And then Theo was out of the blocks. Post war trading was so good that within a short while he had repaid George Comninos the loan and presented Sam Nicholas with the balance of the purchase price. Fifteen or so years later Theo’s daughter, Maria Narelle, married George’s son Pasquale.

Theo in the meantime had brought his family down from Warialda, where they had spent the duration of the war, finally giving them some stability after ten years. The business continued to do well as the only competition in town at the time came from John Kyriakou’s Oassis Cafe across the road, but the passing travellers and tour busses provided more than enough trade for both. Theo then started to branch out into other activities. His first venture was in cattle dealing, followed by the lease of a 600 tree orchard, and sometime later purchasing 1200 acres carved off the famous Gundibri Station at Murdering Hut Creek out along the Scone road. This property, which held all the cattle and 1000 sheep, was later extended into wheat and managed by his son Jim.

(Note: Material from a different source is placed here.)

0.25, 0.25, 0.2379], ["Ge", 0.0, 0.5, 0.2379], ["Ge", 0.25, 0.75, 0.2379], ["Ge", 0.5, 0.0, 0.2379], ["Ge", 0.75, 0.25, 0.2379], ["Ge", 0.5, 0.5, 0.2379], ["Ge", 0.75, 0.75, 0.2379], ["Ge", 0.125, 0.375, 0.1983], ["Ge", 0.375, 0.125, 0.1983], ["Ge", 0.125, 0.875, 0.1983], ["Ge", 0.375, 0.625, 0.1983], ["Ge", 0.625, 0.375, 0.1983], ["Ge", 0.875, 0.125, 0.1983], ["Ge", 0.625, 0.875, 0.1983], ["Ge", 0.875, 0.625, 0.1983], ["Ge", 0.0, 0.25, 0.1586], ["Ge", 0.25, 0.0, 0.1586], ["Ge", 0.0, 0.75, 0.1586], ["Ge", 0.25, 0.5, 0.1586], ["Ge", 0.5, 0.25, 0.1586], ["Ge", 0.75, 0.0, 0.1586], ["Ge", 0.5, 0.75, 0.1586], ["Ge", 0.75, 0.5, 0.1586], ["Ge", 0.125, 0.125, 0.119], ["Ge", 0.375, 0.375, 0.119], ["Ge", 0.125, 0.625, 0.119], ["Ge", 0.375, 0.875, 0.119], ["Ge", 0.625, 0.125, 0.119], ["Ge", 0.875, 0.375, 0.119], ["Ge", 0.625, 0.625, 0.119], ["Ge", 0.875, 0.875, 0.119], ["Ge", 0.003, 0.9968, 0.0792], ["Ge", 0.2492, 0.2491, 0.0773], ["Ge", 0.0014, 0.4988, 0.0769], ["Ge", 0.2507, 0.7492, 0.077], ["Ge", 0.4995, 0.0004, 0.0772], ["Ge", 0.7486, 0.2504, 0.0797], ["Ge", 0.4958, 0.5056, 0.0801], ["Ge", 0.754, 0.7492, 0.0799], ["Ge", 0.1192, 0.3667, 0.0354], ["Ge", 0.3751, 0.1265, 0.0345], ["Ge", 0.1239, 0.8725, 0.0359], ["Ge", 0.3799, 0.6281, 0.0362], ["Ge", 0.6281, 0.387, 0.0425], ["Ge", 0.8707, 0.1188, 0.042], ["Ge", 0.6351, 0.8766, 0.0404], ["Ge", 0.8752, 0.6277, 0.0376], ["Ge", 0.9936, 0.2206, 0.9977], ["Ge", 0.2214, 0.0222, 0.9962], ["Ge", 0.9745, 0.7724, 0.9957], ["Ge", 0.2655, 0.4821, 0.9998], ["Ge", 0.4926, 0.2839, 0.0016], ["Ge", 0.7664, 0.9893, 0.9985], ["Ge", 0.5361, 0.7363, 0.0002], ["Ge", 0.7333, 0.5183, 0.9996], ["Zn", 0.0184, 0.1049, 0.9242], ["N", 0.9516, 0.9788, 0.8942], ["Zn", 0.3435, 0.3047, 0.4936], ["Zn", 0.9954, 0.2558, 0.792], ["O", 0.7536, 0.7233, 0.747], ["O", 0.309, 0.7833, 0.8343], ["Zn", 0.1012, 0.9093, 0.7501], ["O", 0.1573, 0.1914, 0.9078], ["O", 0.2371, 0.7475, 0.4433], ["Hf", 0.3831, 0.6422, 0.8669], ["O", 0.1943, 0.3833, 0.7151], ["Zn", 0.1898, 0.0971, 0.6363], ["O", 0.6043, 0.2062, 0.7525], ["N", 0.0767, 0.2892, 0.591], ["O", 0.5955, 0.7921, 0.5249], ["O", 0.2776, 0.4735, 0.5005], ["Zn", 0.9273, 0.8079, 0.9063], ["O", 0.7514, 0.3595, 0.7079], ["O", 0.4035, 0.474, 0.4253], ["O", 0.6155, 0.1764, 0.6599], ["O", 0.2973, 0.7069, 0.9145], ["Zn", 0.3785, 0.9717, 0.4716], ["Zn", 0.8094, 0.5725, 0.4631], ["Zn", 0.1587, 0.9015, 0.6747], ["O", 0.0503, 0.4699, 0.9051], ["Zn", 0.343, 0.4297, 0.6945], ["O", 0.5486, 0.5299, 0.5437], ["Zn", 0.6191, 0.4143, 0.5119], ["O", 0.2016, 0.5365, 0.9596], ["O", 0.9525, 0.3412, 0.6679], ["Zn", 0.8853, 0.7079, 0.7067], ["O", 0.5728, 0.2942, 0.8342], ["Zn", 0.4156, 0.8878, 0.7098], ["O", 0.5949, 0.0727, 0.5748], ["Zn", 0.5185, 0.5985, 0.6919], ["Zn", 0.1791, 0.0482, 0.8113], ["O", 0.3767, 0.3775, 0.9802], ["N", 0.5457, 0.9693, 0.7329], ["Zn", 0.8693, 0.472, 0.6917], ["O", 0.8442, 0.1821, 0.6225], ["N", 0.7547, 0.9341, 0.6465], ["Zn", 0.1183, 0.8561, 0.4684], ["Zn", 0.4443, 0.1925, 0.6567], ["Zn", 0.5432, 0.066, 0.7769], ["N", 0.0532, 0.0073, 0.6499], ["Zn", 0.8834, 0.806, 0.7763], ["Zn", 0.6633, 0.744, 0.8873], ["Hf", 0.4181, 0.3706, 0.8408], ["O", 0.2475, 0.2143, 0.5317], ["O", 0.8325, 0.4793, 0.598], ["O", 0.4215, 0.6488, 0.4866], ["Zn", 0.5672, 0.1786, 0.4633], ["O", 0.1296, 0.1654, 0.7764], ["O", 0.797, 0.9661, 0.5071], ["Zn", 0.8908, 0.968, 0.68], ["Zn", 0.944, 0.3993, 0.9383], ["O", 0.0076, 0.771, 0.4978], ["Zn", 0.553, 0.15, 0.8649], ["O", 0.2027, 0.799, 0.6287], ["O", 0.9639, 0.5609, 0.728], ["O", 0.6835, 0.9123, 0.8901], ["Zn", 0.4442, 0.3695, 0.928], ["Zn", 0.9938, 0.1258, 0.6029], ["O", 0.6292, 0.6245, 0.9808], ["N", 0.7853, 0.4406, 0.9591], ["O", 0.9824, 0.9395, 0.4404], ["O", 0.0694, 0.0207, 0.5678], ["N", 0.8139, 0.6776, 0.8905], ["O", 0.266, 0.9894, 0.9494], ["O", 0.7483, 0.252, 0.4463], ["Zn", 0.1055, 0.3957, 0.6697], ["Zn", 0.0683, 0.2525, 0.5383], ["N", 0.2457, 0.8689, 0.7182], ["Zn", 0.4239, 0.9058, 0.8501], ["Zn", 0.7492, 0.2925, 0.8434], ["O", 0.0972, 0.1087, 0.9821], ["O", 0.2889, 0.0421, 0.8494], ["Zn", 0.6397, 0.8311, 0.7307], ["Zn", 0.7991, 0.0212, 0.9115], ["N", 0.5151, 0.2893, 0.501], ["Zn", 0.8959, 0.0855, 0.5001], ["O", 0.0707, 0.7561, 0.8776], ["Zn", 0.4393, 0.0375, 0.5961], ["O", 0.4259, 0.478, 0.8899], ["O", 0.9552, 0.857, 0.7237], ["O", 0.2454, 0.6987, 0.5515], ["O", 0.4496, 0.3067, 0.6962], ["O", 0.4416, 0.9774, 0.9032], ["O", 0.8207, 0.9435, 0.8043], ["Zn", 0.6029, 0.6832, 0.5637], ["Zn", 0.7767, 0.5327, 0.9133], ["O", 0.4327, 0.5384, 0.8229], ["Zn", 0.8872, 0.3218, 0.468], ["Zn", 0.0549, 0.8945, 0.6035], ["Zn", 0.437, 0.5151, 0.6173], ["Zn", 0.6962, 0.9541, 0.8396], ["O", 0.3534, 0.5683, 0.6663], ["N", 0.4082, 0.9075, 0.4217], ["Zn", 0.7036, 0.0785, 0.6188], ["Zn", 0.6039, 0.8391, 0.645], ["N", 0.7065, 0.0636, 0.9577], ["Zn", 0.2195, 0.6446, 0.6474], ["Zn", 0.1321, 0.1435, 0.4672], ["Zn", 0.662, 0.5776, 0.7657], ["Hf", 0.3046, 0.0993, 0.8999], ["O", 0.7855, 0.4561, 0.5035], ["Zn", 0.1462, 0.3451, 0.8884], ["Zn", 0.8611, 0.8362, 0.4778], ["N", 0.0843, 0.9071, 0.804], ["Zn", 0.142, 0.454, 0.5847], ["O", 0.1386, 0.5372, 0.4274], ["Zn", 0.8207, 0.8227, 0.6125], ["O", 0.9623, 0.7593, 0.5925], ["Zn", 0.2109, 0.0401, 0.5371], ["O", 0.5777, 0.4905, 0.6483], ["Hf", 0.1373, 0.74, 0.8272], ["O", 0.7074, 0.1609, 0.8876], ["Zn", 0.9193, 0.3398, 0.6118], ["Zn", 0.0717, 0.7018, 0.5404], ["O", 0.9074, 0.4615, 0.4366], ["Zn", 0.5091, 0.3459, 0.7493], ["O", 0.5417, 0.019, 0.8276], ["Zn", 0.1204, 0.5154, 0.7432], ["Zn", 0.6126, 0.3474, 0.6763], ["O", 0.3342, 0.9506, 0.5603], ["O", 0.0212, 0.7227, 0.9506], ["O", 0.5671, 0.2825, 0.9565], ["O", 0.1153, 0.1215, 0.4107], ["Zn", 0.7506, 0.2981, 0.7576], ["Zn", 0.388, 0.5551, 0.7713], ["O", 0.87, 0.88, 0.9798], ["Hf", 0.1354, 0.6288, 0.9156], ["Zn", 0.876, 0.4918, 0.5454], ["Hf", 0.7373, 0.2578, 0.9351], ["O", 0.4514, 0.8905, 0.6259], ["Zn", 0.2313, 0.2861, 0.7623], ["O", 0.5033, 0.8257, 0.961], ["Zn", 0.5821, 0.9658, 0.9347], ["Zn", 0.6369, 0.0888, 0.7066], ["Zn", 0.6347, 0.9523, 0.5217], ["O", 0.5151, 0.753, 0.8669], ["O", 0.5353, 0.7643, 0.6908], ["O", 0.9663, 0.6818, 0.8062], ["Zn", 0.9205, 0.5276, 0.78], ["O", 0.5094, 0.0395, 0.497], ["O", 0.8518, 0.6174, 0.6624], ["N", 0.994, 0.2127, 0.4926], ["O", 0.7692, 0.5262, 0.803], ["N", 0.2217, 0.6093, 0.7763], ["Zn", 0.8441, 0.2139, 0.6785], ["O", 0.2121, 0.994, 0.4839], ["O", 0.3711, 0.344, 0.7827], ["O", 0.0531, 0.4163, 0.7876], ["O", 0.3206, 0.4452, 0.5815], ["Zn", 0.8344, 0.6286, 0.8409], ["N", 0.9216, 0.2319, 0.9515], ["Hf", 0.2904, 0.5699, 0.4535], ["O", 0.4371, 0.6642, 0.5885], ["O", 0.2015, 0.5875, 0.859], ["Zn", 0.2451, 0.728, 0.7429], ["Hf", 0.3744, 0.5739, 0.5373], ["Zn", 0.9587, 0.6019, 0.6149], ["O", 0.2397, 0.3418, 0.845], ["Zn", 0.5348, 0.1697, 0.5367], ["O", 0.2663, 0.2435, 0.4468], ["O", 0.6826, 0.7187, 0.6085], ["Zn", 0.8261, 0.0808, 0.7713], ["N", 0.8335, 0.2308, 0.7988], ["Zn", 0.3582, 0.8484, 0.934], ["Zn", 0.7174, 0.5661, 0.6287], ["O", 0.7774, 0.3722, 0.8907], ["O", 0.415, 0.2329, 0.8909], ["Zn", 0.2786, 0.2689, 0.5826], ["Zn", 0.9731, 0.9579, 0.8425], ["Hf", 0.3352, 0.8085, 0.5908], ["O", 0.6063, 0.6077, 0.4122], ["N", 0.3331, 0.1569, 0.6204], ["O", 0.0283, 0.5468, 0.5577], ["N", 0.5244, 0.5213, 0.741], ["Zn", 0.5806, 0.7149, 0.4777], ["N", 0.5942, 0.1076, 0.4159], ["O", 0.1063, 0.5292, 0.6366], ["Zn", 0.1772, 0.4765, 0.8187], ["O", 0.8192, 0.0917, 0.7162], ["N", 0.7455, 0.728, 0.454]]}, "definitions": "The barrier for holes is the channel's valence edge less the insulator's, and that for electrons is the insulator's conduction edge less the channel's. By our own rule, the glass's valence edge passes over one filled level for every 20 anions, which in oxides usually puts it 0.2 to 0.7 eV under the highest, and with nitrogen can put it further. Its conduction edge passes over up to as many empty levels that are spread over fewer than ten atoms.", "run_times": ["r²SCAN and HSE06 on the channel's crystal in our DFT code (8 atoms): 44 s on 16 vCPUs (Intel Xeon).", "melt, quench and vibrations of the glass with PET-MAD, 6 runs (140 atoms): 2,527 to 3,465 s each on 4 vCPUs (AMD EPYC).", "r²SCAN relaxation of the glass in our DFT code, 6 runs (140 atoms): 494 to 1,724 s each on 16 vCPUs (AMD EPYC, Intel Xeon).", "levels of the glass in our DFT code, once with HSE06 and twice with dielectric-dependent PBE0, 6 runs (140 atoms): 813 to 2,065 s each on 16 vCPUs (AMD EPYC, Intel Xeon).", "melt and quench of the insulator on the channel with PET-MAD, 10 runs (273 atoms): 650 to 1,771 s each on 16 vCPUs (AMD EPYC, Intel Xeon).", "r²SCAN relaxation of the stack in our DFT code, 10 runs (273 atoms): 376 to 1,138 s each on 16 vCPUs (Intel Xeon)."]}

Following the death of his wife Hazell in 1979 Theo went to live with Narelle and Pasquale in town, but in 1992 moved up to Jim’s place at Inverell, where he died in 1997 aged 95. His funeral at Merriwa, where he was buried next to Hazell, brought friends and associates from all areas of the State. He was a popular figure in the Hunter region and over the years had developed extensive and complex business, entertainment and political connections, raising money for political mates and various causes through functions, parties and benefits at the Merriwa cafe.

Murrurundi

After an initial attempt at colonization by the Kingdom of Karavas, through their adventurer Spyro Theo Critharis pre WW1, the Gavrily family of the Principality of Potamos subsequently annexed the place as their personal fiefdom.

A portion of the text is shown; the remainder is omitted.